Some right-wing bloggers asserted, without any evidence, that Ellison is somehow in league with Islamic extremists. In fact, he is a progressive Democrat who has endorsed religious liberty for all groups.
Ellison’s defenders pointed out that nothing in the U.S. Constitution requires members of Congress to take the oath of office on a holy book of any sort and noted that Article VI specifically forbids religious tests for public office. In the official swearing-in for all members of Congress, no religious texts of any kind are used.
In the ceremonial photo ops undertaken later, representatives may use any religious text they choose – or none at all.
Ellison, whose district includes Minneapolis and some of its eastern suburbs, chose to remain above the fray. He told reporters he looked forward to meeting Goode and helping him learn more about Islam. He also arranged to swear on a Quran once owned by Jefferson. The two-volume version is an English translation published in the 1750s and is now held by the Library of Congress.
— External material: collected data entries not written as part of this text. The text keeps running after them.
| Compound | Space group | Case | Method | Remark | Result | experiment |
|---|---|---|---|---|---|---|
| ZrHf2S4Se2 | Cm, monoclinic | - | rVV10 | - | lowest Γ-point phonon frequency excluding acoustic modes (imaginary reported as negative) 52.86 1/cm | - |
| SnZrTe | P4/nmm, tetragonal | - | PET-OMat-S (machine-learned potential) | - | volume 24.7 Å^3/atom | - |
| AlRb2H5 | P4/mmm, tetragonal | - | SCAN | - | hole effective mass mh* harmonically averaged over directions 0.992 m_e | - |
| tetragonal PbTiO3 | P4mm | +1.5% uniaxial strain along [110] | LDA | - | calculated minimum direct band gap 2.181 eV | - |
| IrKS2 | P-3m1, trigonal | - | TM | - | hole effective mass mh* harmonically averaged over directions 0.963 m_e | - |
| ScYNa2S4 | P2/m, monoclinic | - | PBEsol | - | transverse sound velocity vt of the polycrystalline aggregate 3.325 km/s; Debye temperature from elastic constants 398.2 K | - |
| Ti2ZnAl3 | R-3m | - | r2SCAN | - | ΔEf -0.40 eV/atom | - |
| Nb2HfO4 | I41/amd, tetragonal | at the lattice parameters of HfV2O4 | PET-OMat-S (machine-learned potential) | doubtful: this method may have relaxed the cell to another structure than the given one | lowest Γ-point phonon frequency excluding acoustic modes (imaginary reported as negative) -259.6 1/cm | - |
| AlB2-type ZrB2 | P6/mmm | -2.4% uniaxial strain along [1-100] | LAK | - | electronic density of states near the Fermi level (within about 0.2 eV) 0.092 states/eV per atom; energy relative to the unstrained structure 11.01 meV atom⁻¹; uniaxial normal stress (compression negative) -14.20 GPa | - |
| Ti4SiC3 | Pm-3m | - | r2SCAN | - | ρ 4.546 g/cm3; average nearest-neighbor distance 2.268 Å; lattice parameter a 4.537 Å; average bond length from C to its 6 closest atoms 2.268 Å; average bond length from Si to its 6 closest atoms 2.268 Å | Ti4SiC3 (P63/mmc): density = 4.59 g/cm³ (theoretical density from lattice parameters) |
| Zr3SeTe5 | P3m1 | +1.6% biaxial strain in the (0001) plane | r2SCAN+D3(BJ) | - | lowest Γ-point phonon frequency excluding acoustic modes (imaginary reported as negative) 19.73 1/cm | - |
| SnTlMn | I4mm, tetragonal | - | TASK | - | net magnetic moment μ 1.43 Bohr magnetons per atom | - |
| Ta8Co3C | P422 | - | PBEsol | - | bulk modulus B0 249 GPa | - |
| ZnBaOS | P63mc, hexagonal | - | r2SCAN+D4 | - | εs 11.5 | - |
| Ga3Al4P6Bi | R3m, rhombohedral | - | PET-MAD-S 1.6 (machine-learned potential) | - | volume 21.8 Å^3/atom | - |
| VCa2O3 | Immm, orthorhombic | [010] axis strained uniaxially by +1.6% | HLE16 | - | highest spin moment of any atom 2.878 μ_B | - |
| PtBaAs2O8 | C2/m, monoclinic | - | PBEsol | - | εs 12.8 | - |
| PbSnCa6NF | F-43m, cubic | - | SevenNet-0 (machine-learned potential) | - | transverse sound velocity vt of the polycrystalline aggregate 2.009 km/s; Debye temperature from elastic constants 231.6 K | - |
| GaIn2NaBr4 | P2/m, monoclinic | - | MACE-MPA-0 (machine-learned potential) | - | volume 34.1 Å^3/atom | - |
| MoPt2Au | P4/mmm | - | SevenNet-l3i5 (machine-learned potential) | - | volume 16.2 Å^3/atom | - |
| LiCuIn2Te3Se | Cm | - | HSE06 | - | calculated energy gap 1.12 eV | - |
| SnNi5 | Cmmm, orthorhombic | - | r2SCAN | - | ΔEf -0.02 eV/atom | - |
| La2SrO4 | Fd-3m, cubic | - | PET-MAD-S 1.6+D3(BJ) (machine-learned potential) | - | volume 19.3 Å^3/atom | - |
| Zn2HgMgTeSe3 | Cm, monoclinic | - | SevenNet-0 (machine-learned potential) | - | ΔEf -0.65 eV/atom | - |
| CdPbO2 | Pnma, orthorhombic | at 8 GPa | r2SCAN | - | calculated minimum direct band gap 1.655 eV | - |
| Ba3Lu2O7 | I4/mmm | at 6 GPa | r2SCAN+SOC | - | electronic density of states near the Fermi level (within about 0.4 eV) 0.721 states/eV per atom | - |
| C2BiO3 | C2/m, monoclinic | biaxially strained by -0.8% in the (100) plane | TPSSh | - | calculated energy gap 3.24 eV | - |
| Zn4S2SeTe | P-4m2, tetragonal | - | Stillinger-Weber (force field) | - | lowest Γ-point phonon frequency excluding acoustic modes (imaginary reported as negative) 73.26 1/cm | - |
| RuSi | P21/c | on the lattice of CoSi | PBEsol | - | ρ(300 K) 18.6 μΩ·cm | - |
| Sn2Mo6O | P-3m1, trigonal | - | r2SCAN+rVV10 | - | electronic density of states near the Fermi level (within about 0.2 eV) 0.603 states/eV per atom | - |
| AgTi3 | Pm-3n, cubic | - | HSE06 | - | ΔEf 0.08 eV/atom | - |
| AlGaInP3 | Cmc21, orthorhombic | - | r2SCAN | - | ρ 3.817 g/cm3; average nearest-neighbor distance 2.391 Å; lattice parameter a 3.950 Å; lattice constant b 20.62 Å; c 6.505 Å; average P-site bond length (4 nearest neighbors) 2.431 Å | - |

Calculated properties

a calculation of effective masses (r2SCAN on HSE06's structure, without spin-orbit coupling) gives InTe in P63/mmc an effective hole mass mh* along the direction of smallest mass of 0.158 m₀, a hole effective mass in the heaviest direction of 1.519 m₀, an energy separation to the next band at the valence band maximum of 0.89 eV and an average effective mass of the heavier carrier of 0.39 m₀. In the lab, InTe (tetragonal, I4/mcm) shows a hole mass of 0.26 m_e. a calculation of effective masses (r2SCAN on HSE06's structure, without spin-orbit coupling) predicts that monoclinic KSi₂N₃ in C2/c, monoclinic has an effective hole mass mh* along the direction of smallest mass of 0.59 m₀, a hole effective mass in the heaviest direction of 9.30 m₀, an energy separation to the next band at the valence band maximum of 0.15 eV, a minimum CB to CB+1 separation ΔE_min around the CBM of 0.05 eV and a minimum splitting between the top two valence bands near the VBM of 0.00 eV. a calculation of effective masses (r2SCAN on HSE06+D3's structure, without spin-orbit coupling) predicts that monoclinic NbTaO₄Br₂ in Cm, monoclinic has an effective hole mass mh* along the direction of smallest mass of 1.47 m₀, a hole effective mass in the heaviest direction of 5.18 m₀, an energy separation to the next band at the valence band maximum of 0.28 eV, a minimum CB to CB+1 separation ΔE_min around the CBM of 0.31 eV and a minimum splitting between the top two valence bands near the VBM of 0.08 eV. a calculation of effective masses (r2SCAN on HSE06's structure, without spin-orbit coupling) predicts that zinc-blende BeS has an effective hole mass mh* along the direction of smallest mass of 0.67 m₀, a hole effective mass in the heaviest direction of 0.67 m₀, an energy separation to the next band at the valence band maximum of 0.00 eV, a smallest r2SCAN-calculated vertical energy difference between the electron band and the next band near the CB edge of 1.76 eV and a minimum splitting between the top two valence bands near the VBM of 0.00 eV. r2SCAN+rVV10 gives tetragonal NiMg₂H₄ in I-42m, tetragonal an effective hole mass mh* along the direction of smallest mass of 0.31 m₀, a hole effective mass in the heaviest direction of 0.72 m₀, a density of states effective mass of holes mdh of 0.53 m₀, an energy separation to the next band at the valence band maximum of 1.85 eV, a minimum splitting between the top two valence bands near the VBM of 1.75 eV and an energy separation between the VBM and the opposite-spin valence band edge of 0.00 eV. a calculation of effective masses (r2SCAN on HSE06's structure, without spin-orbit coupling) predicts that alpha-TeO2 in P41212 has an effective hole mass mh* along the direction of smallest mass of 2.10 m₀, a hole effective mass in the heaviest direction of 3.40 m₀, an energy separation to the next band at the valence band maximum of 0.69 eV, a minimum CB to CB+1 separation ΔE_min around the CBM of 0.67 eV and a minimum splitting between the top two valence bands near the VBM of 0.23 eV. a calculation of effective masses (r2SCAN on HSE06's structure, without spin-orbit coupling) gives monoclinic NbBiO₄ in P2/c, monoclinic an effective hole mass mh* along the direction of smallest mass of 0.458 m₀, a hole effective mass in the heaviest direction of 2.295 m₀ and an energy separation to the next band at the valence band maximum of 0.93 eV. a calculation of effective masses (r2SCAN on HSE06+D3's structure, without spin-orbit coupling) gives orthorhombic SbSI in Pnma, orthorhombic an effective hole mass mh* along the direction of smallest mass of 0.52 m₀, a hole effective mass in the heaviest direction of 1.30 m₀, an energy separation to the next band at the valence band maximum of 0.30 eV, a minimum CB to CB+1 separation ΔE_min around the CBM of 0.00 eV, a minimum splitting between the top two valence bands near the VBM of 0.00 eV and a mean m* of the heavier charge carrier (r²SCAN) of 0.79 m₀. a calculation of effective masses (r2SCAN on HSE06's structure, without spin-orbit coupling) gives Hg2As3Br in C2/c an effective hole mass mh* along the direction of smallest mass of 0.67 m₀, a hole effective mass in the heaviest direction of 0.99 m₀, an energy separation to the next band at the valence band maximum of 0.16 eV, a minimum CB to CB+1 separation ΔE_min around the CBM of 0.74 eV and a mean m* of the heavier charge carrier (r²SCAN) of 0.81 m₀. r2SCAN+D4 gives WMoSe2S2 in P-6m2 an effective hole mass mh* along the direction of smallest mass of 0.72 m₀, a hole effective mass in the heaviest direction of 1.06 m₀, an energy separation to the next band at the valence band maximum of 1.06 eV and an average in-plane electron effective mass of 0.29 m₀. a calculation of effective masses (r2SCAN on HSE06's structure, without spin-orbit coupling) predicts that NaLi2BN2 in I4/mmm has an effective hole mass mh* along the direction of smallest mass of 0.70 m₀, a hole effective mass in the heaviest direction of 1.84 m₀, an energy separation to the next band at the valence band maximum of 0.00 eV, a smallest r2SCAN-calculated vertical energy difference between the electron band and the next band near the CB edge of 2.58 eV and a minimum splitting between the top two valence bands near the VBM of 0.00 eV. a calculation of effective masses (r2SCAN on HSE06's structure, without spin-orbit coupling) predicts that defect chalcopyrite Al₂CdS₄ in I-4, tetragonal has an effective hole mass mh* along the direction of smallest mass of 2.83 m₀, a hole effective mass in the heaviest direction of 3.03 m₀, an energy separation to the next band at the valence band maximum of 0.34 eV, a smallest r2SCAN-calculated vertical energy difference between the electron band and the next band near the CB edge of 0.56 eV, a minimum splitting between the top two valence bands near the VBM of 0.05 eV and a magnitude of the exchange splitting of the conduction band edge of 0.00 eV. DFT (r2SCAN) predicts that orthorhombic Be₂ZnI₄Br₂ in Ibam, orthorhombic has an effective hole mass mh* along the direction of smallest mass of 1.01 m₀, a hole effective mass in the heaviest direction of 33.67 m₀, a density of states effective mass of holes mdh of 9.33 m₀, an energy separation to the next band at the valence band maximum of 0.17 eV, a minimum splitting between the top two valence bands near the VBM of 0.00 eV and an energy separation between the VBM and the opposite-spin valence band edge of 0.00 eV. a calculation of effective masses (r2SCAN on HSE06's structure, without spin-orbit coupling) predicts that ilmenite-type ZnSiO₃ has an effective hole mass mh* along the direction of smallest mass of 2.07 m₀, a hole effective mass in the heaviest direction of 4.92 m₀, an energy separation to the next band at the valence band maximum of 0.16 eV, a minimum CB to CB+1 separation ΔE_min around the CBM of 3.17 eV and a minimum splitting between the top two valence bands near the VBM of 0.00 eV. a calculation of effective masses (r2SCAN on HSE06's structure, without spin-orbit coupling) predicts that trigonal Zn₂MgO₃ in P-3m1, trigonal has an effective hole mass mh* along the direction of smallest mass of 1.64 m₀, a hole effective mass in the heaviest direction of 4.05 m₀, an energy separation to the next band at the valence band maximum of 0.00 eV, a minimum CB to CB+1 separation ΔE_min around the CBM of 3.48 eV and a minimum splitting between the top two valence bands near the VBM of 0.00 eV. a calculation of effective masses (r2SCAN on HSE06+D3's structure, without spin-orbit coupling) gives tetragonal WCu₂Se₄ in I-42m, tetragonal an effective hole mass mh* along the direction of smallest mass of 0.84 m₀, a hole effective mass in the heaviest direction of 1.13 m₀, an energy separation to the next band at the valence band maximum of 0.10 eV, a minimum CB to CB+1 separation ΔE_min around the CBM of 0.00 eV and a minimum splitting between the top two valence bands near the VBM of 0.01 eV.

| formula | space group | system | functional | remark | result | experimental value |
|---|---|---|---|---|---|---|
| anti-K2NiF4-type Bi2Ca4O | - | V(Ca)^0 defect (14-fold site), 35-atom cell, μi = μi(pure element) | AM05 | doubtful: it includes the strain energy of another functional's geometry | ΔEf 3.32 eV | - |
| NaIrPb2O6 | R3 | In substituting for Pb (site 1 of 2), 1 in 6 | DFT-r2SCAN | - | unit-cell parameter a 5.596 Å; cell parameter along the c axis 14.86 Å; average of the 6 shortest interatomic distances from the doping site 2.225 Å; atomic volume change ΔΩ/Ω0 -1.186 % | - |
| rhombohedral GaTlF6 | R-3 | V(Tl)^0 defect, 32-atom cell, μi = μi(pure element) | SevenNet-0 (machine-learned potential) | - | ΔEf 9.00 eV | - |
| tetragonal GaRb4I5(100) surface | I4 | d_slab = 11.2 Å | WC | doubtful: it includes the strain energy of another functional's geometry | surface energy 0.13 J/m^2 | - |
| orthorhombic SnPb2S3(100) surface | Immm | d_slab = 8.3 Å | DFT-HSE06 | - | theoretical band gap Eg 1.72 eV | - |
| monoclinic NbTi2C(110) surface | C2/m | d_slab = 10.3 Å | DFT-HSE06 | doubtful: it includes the strain energy of another functional's geometry | surface energy 2.38 J/m^2 | - |
| rhombohedral Al5CuNi2(11-20) surface | R3m | d_slab = 4.2 Å | DFT-PBEsol | - | surface energy 1.52 J/m^2 | - |
| tetragonal Au2CaGe2 | I4/mmm | - | DFT-r2SCAN | - | unit-cell parameter a 4.452 Å; cell parameter along the c axis 10.32 Å | a = 4.43, c = 10.23 Å (diffraction) |
| tetragonal PtCo8 | I4/mmm | V(Co)^0 defect (next to 11 Co and 1 Pt), 27 atoms per supercell | DFT-r2SCAN | - | mean outward displacement of first-shell atoms from the defect site -0.003 Å; maximum displacement of a host atom from its unrelaxed position 0.089 Å | - |
| rhombohedral Cd6MgSe6Te | R3m | Mg(Cd)^0 defect (site 5 of 6), 42-atom cell, μi = μi(pure element) | DFT (LDA) | doubtful: it includes the strain energy of another functional's geometry | ΔEf -1.32 eV | - |
| orthorhombic Sb3Te4 | Cmmm | - | MVS | - | electronic density of states near the Fermi level (within about 0.4 eV) 0.352 states/eV per atom | - |
| Ag2CdSiSeTe3 | Cm | - | HISS+SOC | - | theoretical band gap Eg 1.27 eV | - |
| orthorhombic Al5NP3As(100) surface | Imm2 | d_slab = 7.5 Å | DFT-HSE06 | doubtful: it includes the strain energy of another functional's geometry | surface energy 0.86 J/m^2 | - |
| trigonal Ir3Si2(11-20) surface | P-3m1 | d_slab = 7.9 Å | DFT-PBEsol | - | surface energy 2.46 J/m^2 | - |
| rhombohedral LaNa3Cl6(11-20) surface | R-3 | d_slab = 10.5 Å | DFT-r2SCAN | - | IP 7.13 eV | - |
| tetragonal CuPt2(001) surface | I4/mmm | d_slab = 5.6 Å | r2SCAN+SOC | - | electron work function 5.71 eV | - |
| cubic VCa6O8 | Fm-3m | - | BLYP | - | electronic density of states near the Fermi level (within about 0.4 eV) 0.270 states/eV per atom; DOS spin polarization near EF 99.66 %; maximum local spin moment 0.940 Bohr magnetons | - |
| monoclinic GaIn6Te6Se | Cm | V(Te)^0 defect (site 4 of 6), 42 atoms per supercell | DFT-PBEsol | - | electronic density of states near the Fermi level (within about 0.4 eV) 0.372 states/eV per atom | - |
| NbPt2Al5 | Fmmm | - | DFT-r2SCAN | - | unit-cell parameter a 5.759 Å; b 5.762 Å; cell parameter along the c axis 14.75 Å; density ρ 8.386 g/cc; nearest-neighbor distance averaged over all atoms 2.594 Å; mean separation ⟨d⟩ between niobium and its 12 closest neighbors 2.862 Å | - |
| hexagonal NiCoLa | P-6m2 | Co(La)^0 defect, 24 atoms per supercell | DFT-r2SCAN | - | electronic density of states near the Fermi level (within about 0.4 eV) 0.901 states/eV per atom; DOS spin polarization near EF -44.57 %; M_tot per cell 14.94 Bohr magnetons; maximum local spin moment 2.061 Bohr magnetons | - |
| HfTiSi4 | F222 | - | DFT-PBEsol | - | elastic-constant Debye temperature TD 561.2 K | - |
| tetragonal PtTi | P4/mmm | V(Pt)^0 defect, 32-atom supercell, Ti-rich conditions | DFT-r2SCAN | - | ΔEf 1.47 eV | - |
| AlSiP3 | Pnma | (001) surface, 6.1 Å film | HSE12s | - | conduction band minimum below the vacuum level 3.78 eV | - |
| ZnAgAu2 | - | (110) slab, approximately 10 Å thick, with Cd on the outermost Ag sites | DFT-HSE06 | doubtful | electronic density of states near the Fermi level (within about 0.2 eV) 0.271 states/eV per atom | - |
{"compound": "CoFe (010)", "space_group": "Cmmm", "system": "film thickness 10.0 Å", "method": "GGA-PBE", "density of states within about 0.2 eV of the Fermi level [states/eV per atom]": 0.981, "spin polarisation near the Fermi level [%]": -66.45, "largest spin moment on one atom [μB]": 2.709}
{"compound": "RuZnB4", "space_group": "Pmm2", "system": "(110) surface, 9.8 Å film", "method": "GGA-PBE", "density of states within about 0.2 eV of the Fermi level [states/eV per atom]": 0.252}
{"compound": "MoP3TaW", "space_group": "P3m1", "method": "r2SCAN meta-GGA", "density of states within about 0.2 eV of the Fermi level [states/eV per atom]": 0.420}
{"compound": "BaNiS2", "space_group": "P4/nmm", "system": "(100) surface, 8.7 Å film", "method": "GGA-PBE", "remark": "doubtful", "density of states within about 0.2 eV of the Fermi level [states/eV per atom]": 0.767}
{"compound": "Si2Sn (110)", "space_group": "I4_1/amd", "system": "film thickness 7.0 Å", "method": "r2SCAN meta-GGA", "density of states within about 0.2 eV of the Fermi level [states/eV per atom]": 0.366}
{"compound": "CNb (11-20)", "space_group": "P6_3/mmc", "system": "film thickness 7.8 Å", "method": "r2SCAN meta-GGA", "density of states within about 0.2 eV of the Fermi level [states/eV per atom]": 0.381}
{"compound": "δ′-NTi2 (110)", "system": "film thickness 7.3 Å", "method": "DFT-LDA", "density of states within about 0.2 eV of the Fermi level [states/eV per atom]": 0.892}
{"compound": "TiW (100)", "space_group": "Cmmm", "system": "film thickness 6.3 Å", "method": "GGA-PBE", "density of states within about 0.2 eV of the Fermi level [states/eV per atom]": 1.699}
{"compound": "NiSi (010)", "space_group": "Pmmn", "system": "film thickness 6.6 Å", "method": "GGA-PBEsol", "density of states within about 0.2 eV of the Fermi level [states/eV per atom]": 0.358}
{"compound": "anti-CdI2-type CTa2 (10-10)", "system": "film thickness 5.4 Å", "method": "rev-vdW-DF2", "density of states within about 0.2 eV of the Fermi level [states/eV per atom]": 0.969}
{"compound": "Ge2IrNiPd2 (001)", "space_group": "P-4m2", "system": "film thickness 12.9 Å", "method": "GGA-PBE", "density of states within about 0.2 eV of the Fermi level [states/eV per atom]": 0.479}
{"compound": "PtSeTe (10-10)", "space_group": "P-3m1", "system": "film thickness 6.8 Å", "method": "r2SCAN meta-GGA", "density of states within about 0.2 eV of the Fermi level [states/eV per atom]": 0.131}
{"compound": "B2 AlPd", "space_group": "Pm-3m", "system": "(110) surface, 6.5 Å film", "method": "GGA-PBE", "density of states within about 0.2 eV of the Fermi level [states/eV per atom]": 0.420}
{"compound": "LiTiO2", "space_group": "I41/amd", "method": "GGA-PBE", "density of states within about 0.2 eV of the Fermi level [states/eV per atom]": 0.316}
{"compound": "Al2Si2Sr (10-11)", "space_group": "P-3m1", "system": "film thickness 9.7 Å", "method": "GGA-PBEsol", "density of states within about 0.2 eV of the Fermi level [states/eV per atom]": 0.065}
{"compound": "Al2CoNi (110)", "space_group": "P4/mmm", "system": "film thickness 6.0 Å", "method": "DFT-LDA", "density of states within about 0.2 eV of the Fermi level [states/eV per atom]": 0.679}
{"compound": "collapsed tetragonal As2CaFe2", "space_group": "I4/mmm", "method": "GGA-PBEsol", "density of states within about 0.2 eV of the Fermi level [states/eV per atom]": 0.484}
{"compound": "CoNi2Si6 (001)", "space_group": "Immm", "system": "film thickness 17.0 Å", "method": "GGA-PBEsol", "density of states within about 0.2 eV of the Fermi level [states/eV per atom]": 0.161}
{"compound": "Al2Cd (100)", "space_group": "I4/mmm", "system": "film thickness 10.6 Å", "method": "GGA-PBE", "density of states within about 0.2 eV of the Fermi level [states/eV per atom]": 0.389}
{"compound": "Ag7Ca2 (001)", "space_group": "Cmcm", "system": "film thickness 21.4 Å", "method": "SCAN", "density of states within about 0.2 eV of the Fermi level [states/eV per atom]": 0.392}
{"compound": "GeSiCSn", "space_group": "R3m", "system": "(11-20) surface, 5.7 Å film", "method": "GGA-PBEsol", "density of states within about 0.2 eV of the Fermi level [states/eV per atom]": 0.480}
{"compound": "Si2Zr (001)", "space_group": "Cmcm", "system": "film thickness 9.1 Å", "method": "r2SCAN meta-GGA", "density of states within about 0.2 eV of the Fermi level [states/eV per atom]": 0.361}
{"compound": "CrMoSi2", "space_group": "P2_1", "method": "DFT-LDA", "density of states within about 0.2 eV of the Fermi level [states/eV per atom]": 0.892}
{"compound": "ThCr2Si2-type As2BaRh2 (101)", "system": "film thickness 3.8 Å", "method": "r2SCAN meta-GGA", "density of states within about 0.2 eV of the Fermi level [states/eV per atom]": 1.080}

“He wanted to use a Quran that was special,” Mark Dimunation, chief of the rare book and special collections division at the Library of Congress, told The Washington Post. Dimunation grew up in the part of Minnesota Ellison represents and arranged for the loan of the books.
“The very foundation of our nation, the authors of our Constitution impressed, is religious freedom, and the use of Jefferson’s Quran shows that the founders not only knew of the Quran but also used it,” Ellison said during his swearing-in ceremony.
U.S. Rep. Mazie Hirono (D-Hawaii), who was raised a Buddhist, supported Ellison’s move.
“It’s about time that we have people of other backgrounds and faiths in Congress,” Hirono told Gannett News Service. “I think Keith Ellison really handled things well. I think that whole discussion, if you want to call it that, is good for our country. What happened to separation of church and state and religious tolerance? I believe in those things.”
Americans United noted that Jefferson would be pleased to see government equality for all faith perspectives. When his pioneering “Act for Establishing Religious Freedom” was debated in the Virginia legislature, efforts were made to introduce Christian language into the measure. These failed, and Jefferson rejoiced.
Some years later, Jefferson wrote, “The insertion was rejected by a great majority, in proof that they meant to comprehend, within the mantle of its protection, the Jew and the Gentile, the Christian and Mahometan, the Hindoo, and infidel of every denomination.”